A senior EU official told journalists in London the renewable energy target was still binding because each country would have to discuss its national energy plans to develop a co-ordinated plan to ensure the quota was reached.

The European Council will consider whether to adopt the emissions cut and renewable policy at its spring meeting on 20-21 March. The Commission also wants to promote energy efficiency across Europe and to reform the bloc's emissions trading scheme (ETS). The Commission wants to establish a market stability reserve at the beginning of the next ETS trading period in 2021. The reserve would alleviate the glut of around 2 billion surplus emission allowances that has built up because of weak demand. The ETS has been regarded as a failure as Europe's carbon emissions have risen, since its introduction in 2005, and low carbon prices provide little incentive to cut coal use. Low carbon prices and the economic crisis have helped to increase Europe's coal consumption. Coal made a comeback into Europe's energy mix after 2008 displacing some of natural gas' share. Europe is now the second fastest growing market for coal in the world. In 2012 Europe consumed 517m tonnes of oil equivalent (toe) of coal, according to Cedigaz. This is up from 471m toe in 2009.

The Commission recently agreed to delay auctioning 900m emission allowances until 2019- 2020 because of weak demand. The Commission also wants to improve the system's resilience to major demand shocks by automatically adjusting the supply of allowances to be auctioned. The Commission also published a set of recommendations covering shale-gas development in Europe, including guidelines for environmental monitoring and informing the public about chemicals used in wells. The Commission wants EU member states to start applying the recommendations over the next six months and to report their findings from December 2014. The commission will then review the effectiveness of this approach in 18 months time.

A senior EU official told Petroleum Economist that the recommendations, which are not legally binding, are designed to enable the shale gas industry to develop in Europe.

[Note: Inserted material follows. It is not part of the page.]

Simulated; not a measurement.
{"formula": "NaPbAlF6", "space_group": "P-31c", "property": "relaxed structure and formation energy", "method": {"name": "r²SCAN", "program": "dft", "known_error": "On oxides and halides in our tests, it missed measured formation enthalpies by 0.07 eV per atom and volumes by 1% on average. Its competing phases and elements may have used any of our builds. Put on one zero, their energies agreed within 0.13 meV per atom in nine of ten, but about one magnetic run in fifty ended in another state."}, "notes": ["A learned potential took the relaxation's first steps, and DFT finished it. No distortion of lower symmetry was looked for, except any that an order of spins or orbitals brings, so the crystal may be unstable against one.", "The values with spin–orbit coupling rest on a further run, with no atom moved. All the others leave it out. In our tests on four compounds of Pb, formation energies lay 0.12 eV per atom below measured enthalpies on average without the coupling, and 0.03 below with it.", "The hull is built from a list of measured and predicted phases of these elements, in the same method. Most of those were relaxed by a learned potential and then loosely by DFT, which in a few left the potential's cell as it was.", "Without spin–orbit coupling, which lowers free atoms of Tl, Pb, Bi and Po, the cohesive energy is too high.", "The formation energy is relative to bcc Na, fcc Pb, fcc Al and F₂ molecules.", "Our list of phases has no other structure of this formula, so none was compared.", "Without spin–orbit coupling, the gap in r²SCAN of a halide of Tl or Pb is typically about 10% too narrow.", "With spin–orbit coupling a gap in r²SCAN is usually too narrow, so it needn't be nearer the real one than the gap without."], "values": {"formation_energy_eV_per_atom": -3.255, "energy_above_hull_meV_per_atom": 20, "cohesive_energy_eV_per_atom": 4.67, "band_gap_eV": 5.72, "gap_is_direct": true, "least_direct_gap_eV": 5.72, "density_g_per_cm3": 4.82, "volume_Å3_per_atom": 14.21, "magnetic_order": "none", "formation_energy_with_spin_orbit_eV_per_atom": -3.211, "band_gap_with_spin_orbit_eV": 5.12, "least_direct_gap_with_spin_orbit_eV": 5.12, "dimensions_of_bonding": 3, "is_polar": false, "nearest_neighbours_Å": {"Al–F": 1.82, "Na–F": 2.25, "Pb–F": 2.48}, "neighbours": {"Na": "6 F at 2.25 Å", "Pb": "6 F at 2.48 Å [PbF₆ octahedron]", "Al": "6 F at 1.82 Å [AlF₆ octahedron]", "F": "1 Al at 1.82 Å, 1 Na at 2.25 Å and 1 Pb at 2.48 Å"}, "shortest_distances_of_other_pairs_Å": {"Na–Al": 3.16}, "lowest_mixture_of_other_formulas": [{"formula": "Pb3Al2F12", "space_group": "P2_1/c", "share_of_atoms": 0.63, "formation_energy_eV_per_atom": -3.201, "structure_is_from": "the Materials Project"}, {"formula": "Na3AlF6", "space_group": "P2_1/c", "share_of_atoms": 0.37, "formation_energy_eV_per_atom": -3.403, "structure_is_from": "the Materials Project"}], "energy_above_that_mixture_meV_per_atom": 20}, "structure": {"cell": {"a": 5.466, "c": 9.888}, "sites": [["Na", "2c", "1/3", "2/3", 0.25], ["Pb", "2b", 0, 0, 0], ["Al", "2d", "2/3", "1/3", 0.25], ["F", "12i", 0.0585, 0.3959, 0.6453]], "relaxed_in": "r²SCAN", "before_relaxation": {"source": "a calculated one from the Alexandria database", "space_group": "P-31c", "cell": {"a": 5.557, "c": 9.976}, "sites": [["Na", "2c", "1/3", "2/3", 0.25], ["Pb", "2b", 0, 0, 0], ["Al", "2d", "2/3", "1/3", 0.25], ["F", "12i", 0.0604, 0.3955, 0.6449]]}}, "notes_on_the_results": {"notes": ["Through its 6 F, Na shares edges with 3 Al, and corners with 6 Pb. Through its 6 F, Pb shares corners with 6 Na and 6 Al. Through its 6 F, Al shares edges with 3 Na, and corners with 6 Pb.", "No moments survive from a start with parallel spins.", "The band gap is direct, at Γ."]}, "run_times": {"relaxation_and_ground_state": ["The learned potential PET-MAD, first guess at the structure, which DFT may not use (18 atoms): 13 s on 4 vCPUs (AMD EPYC).", "r²SCAN single point, 2 runs (18 atoms): 12 s (32 k-points) and 19 s (48 k-points, spin-polarised) on 4 vCPUs (Intel Xeon).", "r²SCAN relaxation (18 atoms, 48 k-points, 7 steps): 18 s on 4 vCPUs (Intel Xeon).", "r²SCAN relaxation (18 atoms, 196 k-points, 2 steps): 6 s on 16 vCPUs (AMD EPYC).", "r²SCAN single point with band energies (18 atoms, 48 k-points, bands at 51 k-points): 5 s on 16 vCPUs (AMD EPYC).", "r²SCAN single point with band energies, 2 runs (18 atoms, 48 k-points): 10 s (bands at 15 k-points) and 19 s (bands at 21 k-points) on 4 vCPUs (Intel Xeon).", "r²SCAN+SOC single point with band energies, 2 runs (18 atoms, 32 k-points): 5 s (with a search for the band edges over many further k-points) and 9 s (bands at 8 k-points) on 16 vCPUs (AMD EPYC).", "Together these used 13 vCPU-minutes."]}}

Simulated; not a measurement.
{"formula": "CsCuIBr6", "space_group": "P1", "property": "relaxed structure and formation energy", "method": {"name": "r²SCAN+rVV10", "program": "dft"}, "notes": ["The values with spin–orbit coupling rest on a further run, with no atom moved and the spins started along c. All the others leave it out.", "The hull is built from a list of measured and predicted phases of these elements, in the same method. Most of those were relaxed by a learned potential and then loosely by DFT, which in a few left the potential's cell as it was.", "In our tests the cohesive energies of 22 transition metals missed by 0.4 eV per atom on average, and a compound carries its elements' errors in proportion.", "A label such as Br1 counts that element's sites, in the structure's order.", "The formation energy is relative to bcc Cs, fcc Cu, solid I₂ and solid Br₂.", "Our list of phases has no other structure of this formula, so none was compared.", "Its gap is called direct or indirect in the zone of the magnetic cell, which is twice as large as the crystal's primitive cell and folds its bands.", "Without a U, the gap in r²SCAN+rVV10 of a compound with moments on an open d shell can be several times too narrow.", "r²SCAN+rVV10 can choose the wrong magnetic order, or give one to a crystal that really has none."], "values": {"formation_energy_eV_per_atom": -0.599, "energy_above_hull_meV_per_atom": 62, "cohesive_energy_eV_per_atom": 2.29, "band_gap_eV": 0.81, "gap_is_direct": false, "least_direct_gap_eV": 0.87, "density_g_per_cm3": 4.2, "volume_Å3_per_atom": 35.25, "magnetic_order": "antiferromagnetic", "kind_of_order_is_decided_in_this_method": true, "net_moment_μB_per_formula_unit": 0.0, "formation_energy_with_spin_orbit_eV_per_atom": -0.598, "band_gap_with_spin_orbit_eV": 0.77, "dimensions_of_bonding": 3, "is_polar": true, "nearest_neighbours_Å": {"Cu–Br": 2.31, "I–Br": 2.62, "Cs–Br": 3.59}, "neighbours": {"Cs": "10 Br at 3.59 to 4.35 Å and 1 Cu at 4.20 Å [1 more Br at 4.64 Å]", "Cu": "4 Br at 2.31 to 2.50 Å [CuBr₄, with angles of 96 to 144°]", "I": "4 Br at 2.62 to 2.97 Å [IBr₄ square, uneven bonds, angles 81 to 97°]", "Br1 and Br5": "1 Cu at 2.38 to 2.50 Å, 1 I at 2.76 to 2.97 Å (Cu–Br–I 88 to 90°) and 1 Cs at 3.92 to 4.35 Å", "Br2": "1 Cu at 2.31 Å and 2 Cs at 3.59 Å", "Br3": "1 Cu at 2.37 Å, 1 Br at 3.05 Å (Cu–Br–Br 111°) and 2 Cs at 3.60 and 3.65 Å", "Br4": "1 I at 2.63 Å and 2 Cs at 3.74 and 3.89 Å", "Br6": "1 I at 2.62 Å, 1 Br at 3.05 Å (I–Br–Br 171°) and 2 Cs at 3.66 and 3.81 Å"}, "shortest_distances_of_other_pairs_Å": {"Cs–I": 4.68}, "lowest_mixture_of_other_formulas": [{"formula": "CsIBr4", "space_group": "C2/c", "share_of_atoms": 0.667, "formation_energy_eV_per_atom": -0.78, "structure_is_from": "Alexandria"}, {"formula": "CuBr2", "space_group": "C2/m", "share_of_atoms": 0.333, "formation_energy_eV_per_atom": -0.422, "structure_is_from": "the Materials Project"}], "energy_above_that_mixture_meV_per_atom": 62}, "structure": {"cell": {"a": 6.02, "b": 6.665, "c": 8.553, "alpha": 93.71, "beta": 84.17, "gamma": 69.19}, "sites": [["Cs", "1a", 0, 0, 0], ["Cu", "1a", 0.5094, 0.6808, 0.2894], ["I", "1a", 0.3465, 0.3999, 0.6205], ["Br", "1a", 0.1525, 0.7868, 0.496], ["Br", "1a", 0.4563, 1.0275, 0.2306], ["Br", "1a", 0.5051, 0.5192, 0.035], ["Br", "1a", 0.5448, 0.0243, 0.7273], ["Br", "1a", 0.7677, 0.3794, 0.3985], ["Br", "1a", 0.9453, 0.4892, 0.8107]], "relaxed_in": "r²SCAN+rVV10", "before_relaxation": {"source": "a calculated one from the Alexandria database", "space_group": "P1", "cell": {"a": 6.136, "b": 7.185, "c": 9.333, "alpha": 88.99, "beta": 81.57, "gamma": 68.88}, "sites": [["Cs", "1a", 0, 0, 0], ["Cu", "1a", 0.5127, 0.6653, 0.279], ["I", "1a", 0.3713, 0.3951, 0.621], ["Br", "1a", 0.1966, 0.76, 0.494], ["Br", "1a", 0.45, 0.9995, 0.2213], ["Br", "1a", 0.5454, 0.5332, 0.0393], ["Br", "1a", 0.5652, 0.0372, 0.7277], ["Br", "1a", 0.7566, 0.3657, 0.3814], ["Br", "1a", 0.9824, 0.4918, 0.8172]]}}, "notes_on_the_results": {"notes": ["DFT reaches this structure both by itself and after a learned potential has taken the relaxation's first steps. No distortion of lower symmetry was looked for, except any that an order of spins or orbitals brings, so the crystal may be unstable against one.", "Through its 4 Br, Cu shares an edge with 1 I. Through its 4 Br, I shares an edge with 1 Cu. That count leaves out Cs."], "on_the_method": {"known_error": "On compounds with a large volume per atom in our tests, it missed measured formation enthalpies by 0.06 eV per atom and volumes by 1.7% on average. Its competing phases and elements may have used any of our builds. Put on one zero, their energies agreed within 0.13 meV per atom in nine of ten, but about one magnetic run in fifty ended in another state."}}, "run_times": {"relaxation_and_ground_state": ["The learned potential PET-MAD, first guess at the structure, which DFT may not use (9 atoms): 10 s on 4 vCPUs (AMD EPYC).", "r²SCAN+rVV10 single point, 18 runs (spin-polarised): from 11 s (9 atoms, 40 k-points) to 37 s (18 atoms, 48 k-points, light settings) on 16 vCPUs, summing to 6.0 min.", "r²SCAN+rVV10 single point, 2 runs (9 atoms): 15 s (60 k-points, light settings) and 28 s (24 k-points, spin-polarised) on 4 vCPUs (Intel Xeon).", "r²SCAN+rVV10 relaxation, 5 runs (spin-polarised): from 11 s (9 atoms, 40 k-points, 2 steps) to 1.9 min (18 atoms, 60 k-points, 2 steps) on 16 vCPUs, summing to 3.6 min.", "r²SCAN+rVV10 single point with band energies, 4 runs (18 atoms, spin-polarised): from 36 s (24 k-points, bands at 15 k-points) to 4.8 min (60 k-points, bands at 83 k-points) on 16 vCPUs (Intel Xeon), summing to 8.8 min.", "r²SCAN+rVV10+SOC single point with band energies (18 atoms, 24 k-points, bands at 15 k-points): 68 s on 16 vCPUs (Intel Xeon).", "Together these used 5.3 vCPU-hours."]}}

However, the official, who declined to be named, added that the Commission was very bearish on prospects for European shale gas development between now and 2030. "The US shale gas benefits may not be translated here (in Europe)," the official said. "Wholesale energy prices in Europe are comparable with wholesale prices in the US but are costs are not the same. Taxes can make up to 56% of energy costs in some countries."

The UK government is lobbying hard to promote shale gas and has offered tax breaks to entice prospective developers. Davey said he was pleased the recommendations on shale gas wouldn't infringe on the country's efforts to promote the sector. "The UK pushed hard for proposals on shale gas to be robust but proportionate and I am pleased that the commission has recognised that existing directives already cover the environmental issues shale gas raises," Davey said. "In the UK, we already have robust regulation in place and we must be careful to avoid delaying this emerging industry by years of debate over regulation that simply duplicates."